■ **What is being asked**:
Each line below from the one containing "Experiment gives Cr3B4" through the one containing "When SnO2 (P42/mnm)" is to be given again exactly, and no line outside that span.

(Stored data)
As measured, Li2MoO4 (R-3) has a = 14.338, c = 9.588 Å. According to PBE, Li2MoO4 (space group R-3) has an a of 14.520 Å and a lattice parameter c of 9.677 Å.

Experimentally, BaTiO3 (P4mm) has a shear modulus of 37 GPa (298 K), a Young's modulus of 110 GPa, a Poisson's ratio of 0.332 (tetragonal, 293 K, polycrystal average from single-crystal data), a C11 of 211 GPa (tetragonal, single crystal, 298 K, constant electric field), a C12 of 128 GPa (tetragonal, single crystal, constant electric field) and a C13 of 123 GPa (tetragonal, 298 K). According to HSE06+D3, tetragonal BaTiO3 (space group P4mm) has a polycrystalline shear modulus G of 99.9 GPa, an E_iso of 245 GPa, a Poisson's ratio (polycrystalline average) of 0.225, an elastic constant C11 of 330 GPa, an elastic constant C12 of 113 GPa and an elastic constant C13 of 95.1 GPa.

In experiments on Ge (Fd-3m), the highest zone-centre phonon is 301 cm⁻¹ (diamond type, Raman scattering). According to MS2, diamond-cubic germanium (space group Fd-3m) (remark: without LO-TO splitting) has a highest optical phonon frequency at Γ of 297 cm⁻¹.

Experimentally, CaMn2O4 (Pbcm) has an ordered moment of 3.6 μB (orthorhombic, for Mn, 4.2 K). At the rev-vdW-DF2 level, CaMn2O4 (space group Pbcm) shows a spin moment at the Mn site of 3.01 μB.

In experiments on InP (F-43m), the C44 is 46 GPa (cubic ZnS structure). At the r2SCAN0 level, ZB indium phosphide shows an elastic constant C33 of 108 GPa, an elastic constant C44 of 50.4 GPa and an elastic constant C66 of 50.4 GPa.

According to HSE06, Sr2Bi2O5 (space group Pnma) has a calculated minimum vertical gap between the valence and conduction bands of 3.33 eV.

Experimentally, FePt (P4/mmm) has a volume of 13.70 Å³/atom (diffraction). According to PBEsol, L10 iron platinum (space group P4/mmm) has a V/N of 13 Å^3/atom.

In the lab, InCdCsTe3 (C2/c) shows a volume of 39.58 Å³/atom (293 K, diffraction). According to vdW-DF2, monoclinic InCdCsTe3 (space group C2/c) has a V/N of 45 Å^3/atom.

Experimentally, Mg2GeSe4 (Pnma) has a band gap of 2.02 eV (orthorhombic, single crystal). At the optB88-vdW level, olivine-type Mg2GeSe4 shows a calculated bandgap energy of 1.3 eV.

At the HSE06 level, tetragonal Pb2CsBr5 shows a V/N of 37 Å^3/atom.

Experiment gives Cr3B4 (Immm) a formation enthalpy of -281.2 kJ/mol (orthorhombic, 298 K). At the revTPSS level, Cr3B4 (space group Immm) shows an enthalpy of formation of -0.5 eV/atom.

According to r2SCAN+U, harmonic, orthorhombic V4KO10 (space group Cmcm) (remark: without LO-TO splitting) has a highest optical phonon frequency at Γ of 1079 cm⁻¹.

When SnO2 (P42/mnm) is measured, the refractive index is 2 (rutile, approximate) and the size of the birefringence is 0.097 (cassiterite (rutile), at 589 nm). According to r2SCAN with spin-orbit coupling, by independent particles and with the shift to HSE06's gap, at long wavelengths, tetragonal rutile tin dioxide (geometry: r2SCAN) has a refractive index of 1.94 and a Δn of 0.0788.

At the r2SCAN-L level, orthorhombic ZrGeTe4 (space group Cmc21) shows an enthalpy of formation of -0.6 eV/atom.

In experiments on B4C (R-3m), the bulk modulus is 254 GPa (rhombohedral, 298 K). According to r2SCAN+D3, rhombohedral boron carbide has a bulk elastic modulus of 236 GPa.

Experimentally, MgTa2O6 (P42/mnm) has a static permittivity of 28 (ceramic, 298 K). According to r2SCAN, tetragonal magnesium tantalate (MgTa2O6) (space group P42/mnm) has an εs of 29.

At the PBE level, antifluorite lithium oxide shows a calculated minimum vertical gap between the valence and conduction bands of 5.24 eV.

In experiments on FeOCl (Pmmn), the volume is 16.47 Å³/atom (diffraction). At the PBE level, orthorhombic iron oxychloride (FeOCl) (space group Pmmn) shows a V/N of 19 Å^3/atom.

When GaS (P63/mmc) is measured, the smallest direct gap is 2.92 eV (modulated reflectance at room temperature). At the HSE06 with spin-orbit coupling level, beta-gallium(II) sulfide (r2SCAN+rVV10 optimized structure) shows a calculated minimum vertical gap between the valence and conduction bands of 2.76 eV.

Measurements on KCl (Fm-3m) find a bulk modulus of 18.1 GPa. According to LAK, rock-salt KCl (space group Fm-3m) has a bulk elastic modulus of 24 GPa.

At the SCAN level, Heusler VRu2Si (remark: in its own antiferromagnetic order) shows a net magnetic moment μ of 0.0 Bohr magnetons per atom.

Measurements on Li2CO3 (C2/c) find a refractive index of 1.43 (monoclinic, at 589 nm, lower of two listed values). At the r2SCAN0 level, monoclinic lithium carbonate (remark: of the electrons alone, at long wavelengths) shows a refractive index of 1.50 and a Δn of 0.129.

In experiments on Bi4Ge3O12 (I-43d), the band gap is 4.1 eV (eulytite, 298 K, approximate value). According to r2SCAN0, BGO (bismuth germanate) has a calculated minimum vertical gap between the valence and conduction bands of 6.19 eV.

Measurements on Tc (P63/mmc) find a = 2.741, c = 4.399 Å. At the BEEF-vdW level, hexagonal close-packed technetium shows an a of 2.758 Å and a lattice parameter c of 4.414 Å.

Measurements on VCuRb2S4 (Fddd) find a volume of 26.55 Å³/atom (293 K, diffraction). According to r2SCAN, orthorhombic VCuRb2S4 (space group Fddd) has a V/N of 27 Å^3/atom.

At the optB88-vdW level, sursassite (Mn2Al3Si3O14H3) shows a bulk elastic modulus of 137 GPa.

When Cu2CdGeS4 (Pmn21) is measured, a = 7.692, b = 6.555, c = 6.299 Å (diffraction, on the paper's own axes). According to LAK, wurtzstannite copper cadmium germanium sulfide has an a of 7.827 Å, a b-axis length of 6.663 Å and a lattice parameter c of 6.397 Å.

When V5Ge3 (I4/mcm) is measured, a = 9.566, c = 4.841 Å (polycrystal, powder X-ray diffraction). At the optB88-vdW level, tetragonal V5Ge3 (space group I4/mcm) shows an a of 9.564 Å and a lattice parameter c of 4.832 Å.

According to PBE+D3, alpha-IrV (space group Cmmm) has an enthalpy of formation of -0.5 eV/atom.

In the lab, Mn2B (I4/mcm) shows a volume of 9.29 Å³/atom (diffraction). At the AM05 level, tetragonal dimanganese boride shows a V/N of 8 Å^3/atom.

Experiment gives PtS (P42/mmc) a volume of 18.36 Å³/atom (diffraction). According to BEEF-vdW, tetragonal platinum(II) sulfide has a V/N of 19 Å^3/atom.

In the lab, Bi12GeO20 (I23) shows a refractive index of 2.55 (body-centred cubic, at 510 nm, 298 K). At the PBE level, sillenite Bi12GeO20 (remark: of the electrons alone, at long wavelengths) shows a refractive index of 2.48 and a Δn of 0.000.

■ **Result of this exercise**:
Experiment gives Cr3B4 (Immm) a formation enthalpy of -281.2 kJ/mol (orthorhombic, 298 K). At the revTPSS level, Cr3B4 (space group Immm) shows an enthalpy of formation of -0.5 eV/atom.

According to r2SCAN+U, harmonic, orthorhombic V4KO10 (space group Cmcm) (remark: without LO-TO splitting) has a highest optical phonon frequency at Γ of 1079 cm⁻¹.

When SnO2 (P42/mnm) is measured, the refractive index is 2 (rutile, approximate) and the size of the birefringence is 0.097 (cassiterite (rutile), at 589 nm). According to r2SCAN with spin-orbit coupling, by independent particles and with the shift to HSE06's gap, at long wavelengths, tetragonal rutile tin dioxide (geometry: r2SCAN) has a refractive index of 1.94 and a Δn of 0.0788.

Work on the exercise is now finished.